The output is many pages long, consisting of hundreds of kernel + user stack traces, plus their time spent waiting off-CPU as distribution plots ("value" == nanoseconds, "count" == number of occurrences in that range). To make the screenful of text a little easier on the eyes, I've added some color (red for kernel, blue for user-land stacks). I've also truncated the output to only show one off-CPU event: file system I/O.

This output is amazing, and is possible by a simplifying principle:

Application stack traces don't change while off-CPU.

This DTrace one-liner is only measuring the stack traces on the sched:::on-cpu event; it doesn't need to gather and save them on the sched:::off-cpu event, or during the time spent off-CPU, since the application stack doesn't change (and the kernel stack may not change much either). It's the application (user-level) stack that usually provides the most helpful context.

Interpreting the stack traces takes a little familiarity with the source code, which depends on how complex the application is and its language. While MySQL is quite complex and has a lot of functionality, the function names are usually intuitive and the code is often fairly straight forward.

The file system I/O latency shown in the distribution, from 1 to 16 ms, matches expectation for random disk I/O latency. It also shows that the file system (while I was tracing) was running at a 0% cache hit rate for this code-path; all I/O were at disk speeds. (This is probably due to this MySQL using application-level caches to cache the frequent requests, leaving a trickle of un-cached and infrequent requests for the file system.)

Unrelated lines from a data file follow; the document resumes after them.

compound	symmetry	system	measured	functional	remark	result
orthorhombic Si₂GeSn	Fmm2, No. 42	-	-	DFT-r2SCAN	-	lattice constant a 4.035 Å; lattice constant b 9.731 Å; lattice constant c 10.36 Å
tetragonal Y-Rh-Ag compound Y₃Rh₂Ag	P4/mmm, No. 123	(101) facet, slab thickness = 9.7 Å	-	MVS	-	work function 3.23 eV
tetragonal Mg-Pd compound MgPd₈	I4/mmm, No. 139	-	-	vdW-DF3-opt1	-	density of states within about 0.2 eV of the Fermi level 1.231 states/eV per atom
hexagonal zirconium zinc gallium carbide Zr₄ZnGaC₂	P6̄m2, No. 187	Ta_Zr defect (site 1 of 2), 1 out of 16	-	DFT-PBEsol	-	density of states within about 0.4 eV of the Fermi level 0.552 states/eV per atom
CaIrO3-type MgGeO₃	-	(110) facet, slab thickness = 8.1 Å	-	DFT-HSE06	-	mean distance to the nearest neighbour 1.839 Å; distance between the film's outermost nuclei 7.432 Å; shortest distance between two atoms 1.778 Å
monoclinic gallium vanadium oxide GaVO₄	C2/m, No. 12	-	-	HISS	-	computed band gap 4.53 eV
ZnIn2SnO6	R3	neutral Zn-on-In antisite (site 1 of 2), 40-atom cell	-	DFT-r2SCAN	-	mean outward shift of the defect site's first shell of neighbours -0.045 Å; largest shift of a host atom 0.112 Å
rhombohedral Hg₂Zn₃SeTe₄	R3m, No. 160	-	-	DFT-PBEsol	-	shear modulus (Hill average) 19.10 GPa; Young's modulus (Hill average) 50.62 GPa; elastic constant C11 76.91 GPa; elastic constant C12 34.64 GPa; elastic constant C13 31.08 GPa; elastic constant C33 86.63 GPa
monoclinic Pd₂Bi₂TeSe	P2₁, No. 4	-	-	PET-MAD-S 1.6 (machine-learned potential)	-	transverse speed of sound in a polycrystal 1.692 km/s; elastic Debye temperature 195.3 K
monoclinic La-Zn-Ga compound LaZn₅Ga₇	C2, No. 5	Oᵢ⁰ defect, 26-site supercell	-	r2SCAN+rVV10	-	density of states within about 0.4 eV of the Fermi level 0.336 states/eV per atom
hexagonal Y₂CS	P6₃/mmc, No. 194	(112̄0) facet, slab thickness = 9.2 Å	-	DFT-HSE06	-	surface energy 1.61 J/m²
tetragonal Ta-Ni-Al compound Ta₄NiAl	P4/mcc, No. 124	Sn_Al defect, 1 out of 4	-	rev-vdW-DF2	-	density of states within about 0.4 eV of the Fermi level 0.743 states/eV per atom
monoclinic CdZn₃Se₂Te₂	Cm, No. 8	(010) facet, slab thickness = 4.2 Å	-	HISS	-	ionization potential 6.63 eV
tetragonal Sr₂Zr₂Sb₂OF₂	I4/mmm, No. 139	-	-	HSE12s	-	density of states within about 0.4 eV of the Fermi level 0.237 states/eV per atom
indium aluminum chloride InAlCl₆	-	Se_Cl defect in a sheet, 1 out of 24	-	DFT-r2SCAN	doubtful	ionization potential 7.61 eV
orthorhombic Sc-Ti-Ir compound ScTiIr	Pnma, No. 62	(010) facet, slab thickness = 8.6 Å	-	DFT-HSE06	-	computed band gap 0.00 eV
ScCuSSe	C2/m	-	-	r2SCAN+D3(BJ)	-	mean electron effective mass 0.88 electron masses
AgBC4PN3	R3m	-	-	PET-MAD-S 1.6 (machine-learned potential)	-	formation energy 0.40 eV per atom
cubic Ti-Mn-Cr compound Ti₃Mn₄Cr	Im3̄m, No. 229	-	-	DFT (LDA)	-	density of states within about 0.4 eV of the Fermi level 0.793 states/eV per atom
orthorhombic palladium telluride Pd₅Te	Cmmm, No. 65	(010) facet, slab thickness = 11.5 Å	bulk Pd5Te (phase not stated): band gap 0 eV (a metal, no gap)	DFT-HSE06	-	computed band gap 0.00 eV
monoclinic strontium gallium arsenide Sr₃Ga₂As₄	C2/c, No. 15	Gaᵢ⁰ defect, 36-site supercell	-	MS-B86bl	-	computed widest gap near the Fermi level 0.651 eV; computed gap between filled and empty levels 0.000 eV
MnP-type IrSi	Pnma	(010) surface, 6.5 Å film	IrSi (Pnma): work function 5.08 eV (photoemission in UHV)	vdW-DF3-opt1	-	work function 4.98 eV
trigonal magnesium lead tin selenide MgPb₃Sn₂Se₆	P3m1, No. 156	-	-	DFT-HSE06	-	computed widest gap near the Fermi level 0.304 eV; computed gap between filled and empty levels 0.304 eV
Au4CuGa	Cmmm	(010) surface, 16.3 Å film	-	DFT-PBEsol	-	surface energy 0.96 J/m²
LaH2Cl	R-3m	-	-	PBEsol+D3	-	computed band gap 2.05 eV
orthorhombic manganese aluminum boride Mn₃AlB₄	Pmmm, No. 47	Al_B⁰ defect (3-fold site), 32-site supercell	-	DFT-PBEsol	-	density of states within about 0.4 eV of the Fermi level 0.525 states/eV per atom; spin polarisation near the Fermi level 9.32 %; net spin moment of the cell 7.24 μB; largest spin moment on one atom 1.354 μB
Ba4GaTaO8	Cmmm	Rb substituting for Ba (site 1 of 2), 25% Rb	-	DFT (LDA)	-	net spin moment of the cell 1 μB; largest spin moment on one atom 0.281 μB
magnesium indium nitride Mg₂InN	-	thin (112̄0)-oriented layer, about 8 Å thick, orientation given in the ordered crystal's axes, with thallium in place of the outermost indium	-	DFT-r2SCAN	doubtful	density of states within about 0.2 eV of the Fermi level 0.246 states/eV per atom
monoclinic Rb₂TeN₂	C2/c, No. 15	Si_N defect, 1 out of 12	-	DSH	-	computed gap between filled and empty levels 2.100 eV; net spin moment of the cell 1 μB; largest spin moment on one atom 0.335 μB
monoclinic Sc₁₀SbAs₇Se₂	Pm, No. 6	-	-	r2SCAN+SOC	doubtful: it includes the strain energy of another functional's geometry	energy of mixing from Sc5Sb4Se and Sc5As4Se in the I4/m structure 13.89 meV/atom
trigonal barium iron tin oxide Ba₃Fe₂SnO₉	P3̄m1, No. 164	-	-	DFT-PBEsol	-	shear modulus (Hill average) 91.07 GPa; Young's modulus (Hill average) 228.3 GPa; elastic constant C11 284.7 GPa; elastic constant C12 94.85 GPa; elastic constant C13 83.69 GPa; elastic constant C33 294.3 GPa
Cs2CdNiF6	Fm-3m	neutral Cs vacancy, 30-atom cell	-	r2SCAN+rVV10	not the ground state	net spin moment of the cell 7 μB; largest spin moment on one atom 1.987 μB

That stack trace is great - it's showing why the application was blocking and waiting off-CPU, and how long for. This is exactly the sort of information I'm usually looking for. However, this one-liner also catches many stack traces that aren't interesting, including:

[...]
              genunix`cv_wait_sig_swap_core+0x170
              genunix`cv_wait_sig_swap+0x18
              genunix`cv_waituntil_sig+0x13c
              genunix`lwp_park+0x157
              genunix`syslwp_park+0x31
              unix`sys_syscall+0x17a

              libc.so.1`__lwp_park+0x17
              libc.so.1`cond_wait_queue+0x68
              libc.so.1`__cond_wait+0x7b
              libc.so.1`cond_wait+0x23
              libc.so.1`pthread_cond_wait+0x9		<- event waiting
              mysqld`_Z10end_threadP3THDb+0xba
              mysqld`handle_one_connection+0x3e8
              libc.so.1`_thrp_setup+0x8d
              libc.so.1`_lwp_start
  ns                                                
           value  ------------- Distribution ------------- count    
            2048 |                                         0        
            4096 |                                         1        
            8192 |                                         0        
           16384 |                                         0        
           32768 |                                         0        
           65536 |                                         1        
          131072 |                                         3        
          262144 |                                         1        
          524288 |@                                        9        
         1048576 |@@                                       17       
         2097152 |@@@@                                     34       
         4194304 |@@@@@                                    43       
         8388608 |@@@@@@@                                  68       
        16777216 |@@@@@@                                   58       
        33554432 |@@@@@@                                   58       
        67108864 |@@@@                                     41       
       134217728 |@@                                       21       
       268435456 |@                                        12       
       536870912 |@                                        9        
      1073741824 |                                         0

I believe this stack trace is from a thread ending and waiting in the MySQL thread cache for more work. This isn't so interesting; I'm usually looking to explain why queries are slow, and this latency happens outside a query. I'm not (usually) interested in latencies that occur asynchronously to the queries, such as threads waiting for work.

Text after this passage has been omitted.